To start with, the film follows Monáe’s character, a modern-day activist named Veronica, as she is mysteriously kidnapped and somehow sent back to a 19th century plantation. Predictably, this turns into a claim that 2020 America is in every way, shape, and form similar to pre-Civil War America.
“It reminds us that the past is not the past,” she said Monday night, according to Variety. “The past is not even dead and I think the film is very timely and does a great job, an exceptional job of linking and connecting the dots of the past, the present and what could be our future.”
In an interview with Entertainment Weekly, Monáe described “for me, this film does deal with the burden that black women carry every single day as we try to deconstruct white systemic racism.” I have a feeling that the black women in the 1800s had a lot more issues to deal with than black women today and I know things have improved a lot since then.
Of course, this may be because she clearly doesn’t understand history in general. According to Variety, Monáe ascribes to the debunked 1619 Project and false idea that policing was started to uphold slavery:
“There’s erasure going on. There’s whitewashing going on,” she said. “The 1619 Project they’re trying not to put it in our schools…We have to remind people that when we’re screaming, ‘Defund the police! Abolish the police,’ why are we doing that? Because in the Civil War, one of the earliest institutions of policing was the slave patrol. The police were built out of terrorizing Black people — not protecting and serving, but to capture us when we ran away, to stop us when we tried to revolt. And they didn’t just take our ancestors — they took our ancestors who had dreams.”
Expanding on the subject of slavery, she commented to EW, “We need to be reminded that when our [African] ancestors were stolen, they didn't steal Black people who just wanted to be a slave. They didn't ask to be enslaved… They had real lives and dreams, and passions and were pillars in their communities.” It might come as a shock to lefty celebrities like Monáe, but people already know black people didn’t want to be slaves. That’s why they were called “slaves.”

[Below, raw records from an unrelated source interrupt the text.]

Computed values

1. graphite (C) (P63/mmc): rVV10 average volume per atom 8.9 Å3/atom; vs expt.: volume = 8.82 Å³/atom (diffraction)
2. SrMg4Ti (P-6m2), neutral antisite Ti on the Mg sublattice (next to 6 Mg), 36-atom supercell, elemental reference states: LDA energy of formation 1.65 eV
3. Cu2Al3 (0001) surface (P-3m1), t_film = 20.0 Å: PBEsol average nearest-neighbor distance 2.467 Å, film thickness measured between the outermost atomic centers 18.53 Å, smallest interatomic separation 2.421 Å
4. MoSi (P213), (001) surface, 7.3 Å film: PBEsol surface energy σ 2.46 J m⁻²
5. ThCr2Si2-type BaCo2As2 (101) surface, t_film = 3.8 Å: LDA near-Fermi-level density of states (DOS, window half-width ≈ 0.2 eV) 1.022 states/eV per atom, spin polarization near E_F -59.32 %, largest local magnetic moment (spin contribution) 0.793 Bohr magnetons
6. AgCdSb3 (I4mm), atomically thin sheet, 3 ML: LDA cleaving energy 0.49 J m⁻²
7. NbMo2CN2 (P3m1), neutral N interstitial, 24-atom cell, from the pure elements: PBE energy of formation 3.62 eV
8. LaCo2Ge (R-3m), (11-20) surface, 6.1 Å film: LDA near-Fermi-level density of states (DOS, window half-width ≈ 0.2 eV) 0.821 states/eV per atom
9. CdZnO2 (P-4m2), neutral vacancy on the Zn sublattice, 32-atom supercell, elemental reference states: PBE energy of formation 5.33 eV
10. D022 TiAl3 (I4/mmm), Ti-site Hf, 1-in-9 replacement: RPBE near-Fermi-level density of states (DOS, window half-width ≈ 0.4 eV) 0.429 states/eV per atom
11. Sc5AlN6 (100) surface (C2/m), t_film = 19.9 Å: HSE06+D3(BJ) ionization potential 3.85 eV
12. ZrSSe (P3m1), sheet, 5 layers: rev-vdW-DF2 electron effective mass 0.43 m₀
13. CdI2-type HfSe2, atomically thin sheet, 5 ML: PBE+D3(BJ) electron affinity χ 5.09 eV
14. InGa2As3 (Imm2): LDA a-axis lattice constant 4.067 Å, unit-cell parameter b 12.21 Å, lattice parameter c 5.765 Å, D_calc 5.559 g cm⁻³, average nearest-neighbor distance 2.461 Å, smallest interatomic separation 2.437 Å
15. MnNiCl2Br2 (C2/m), sheet, 2 layers: rVV10 largest local magnetic moment (spin contribution) 4.323 Bohr magnetons
16. Cs2PtBr6, (110) slab, approximately 8 Å thick, indexed in the ordered unit cell, with I on the outermost Br sites: PBE theoretical minimum direct band gap 1.037 eV
17. BaSrHfTiO6 (I-4): PBEsol electron effective mass 0.65 m₀
18. CdCl2 (R-3m), atomically thin sheet, layer number N = 1: r²SCAN+D4 electron affinity χ 3.67 eV
19. CdZnS2 (P3m1), neutral vacancy on the Cd sublattice, 36-atom supercell, elemental reference states: PBEsol (remark: doubtful: it includes the strain energy of another functional's geometry) energy of formation 3.91 eV
20. Sn3SiO8 (C2/m): PBEsol E_form -1.97 eV/atom
21. In2AlGaO6 (Cm): LDA E_form -2.24 eV/atom
22. hexagonal GaS, Ga-site Cd, 25% Cd doping: PBE+D3(BJ) (remark: doubtful) mean dopant-site bond length (CN = 4) 2.492 Å, change in cell volume per atom 2.916 %
23. HfGeO4 (Cmmm), (100) surface, 6.5 Å film: MACE-MPA-0 (machine-learned potential) surface energy σ 0.51 J m⁻²
24. SiO2, (0001) slab, about 7 Å thick, with sulfur in place of the outermost oxygen: PBE theoretical band gap 2.82 eV
25. GeSi3 (001) surface (P2/m), 13.4-Å-thick slab passivated with hydrogen: PBE0@PBE electron affinity χ 3.14 eV
26. wurtzite LiBr (P63mc): PBE theoretical band gap 4.97 eV; vs expt.: LiBr (NaCl structure, Fm-3m): band gap = 7.6 eV
27. D023 ZrAl3 (I4/mmm): BLYP theoretical band gap 0.00 eV; vs expt.: band gap = 0 eV (tetragonal, a metal, no gap)
28. LiAg, (110) film, about 11 Å thick: PW91 near-Fermi-level density of states (DOS, window half-width ≈ 0.2 eV) 0.306 states/eV per atom
29. In3PAsSb (100) surface (Imm2), t_film = 8.9 Å: PBE ionization potential 4.69 eV
30. zinc-blende AlP (F-43m), (110) surface, 17.4 Å film: PBE+D3(BJ) (remark: doubtful: it includes the strain energy of another functional's geometry) surface energy σ 1.16 J m⁻²
31. Bi2TeSe2 (C2/m), atomically thin sheet, layer number N = 1: PBE+D3(BJ) ionization potential 5.51 eV
32. AlB3N4 (Pm): rev-vdW-DF2 a-axis lattice constant 4.471 Å, unit-cell parameter b 2.631 Å, lattice parameter c 5.221 Å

“This is not a slave movie, and this is not a white savior movie,” the actress declares. “Most of the films I’ve watched over the years that deal with this very evil system have predominantly been white savior films. I don't think that [they hold] white folks accountable in the way that they should. It absolves them.”
She hopes the film can be “a mirror for those who are not committed to being anti-racist” and help white people “who don't get why Black lives matter, who have benefited from these systems that have not been built for Black lives, [to] stop perpetuating the delusions of white supremacy globally.” First of all, genuine racists likely will never watch this film, anyway. Second, I highly doubt that a film that presumes every white person is contributing to white supremacy will do any good to society.
Unfortunately for her, critics don’t seem to be warming up to the picture as it currently stands at a rotten 34% on the critic site Rotten Tomatoes. Still, that doesn’t seem to bother Monáe as she clings to the politics of her film, boasting on it being authentically black and declaring “f*** respectability:"
“[O]ne of the things that [Veronica] advocates for is that we don't need to try to look white, or to appear like we're asking to be invited into white patriarchy. We should remain authentic in our blackness. We should dress how we want to dress, f--- respectability politics.”
“F--- respectability politics.” If those three words don’t describe the current state of the left, I don’t know what does.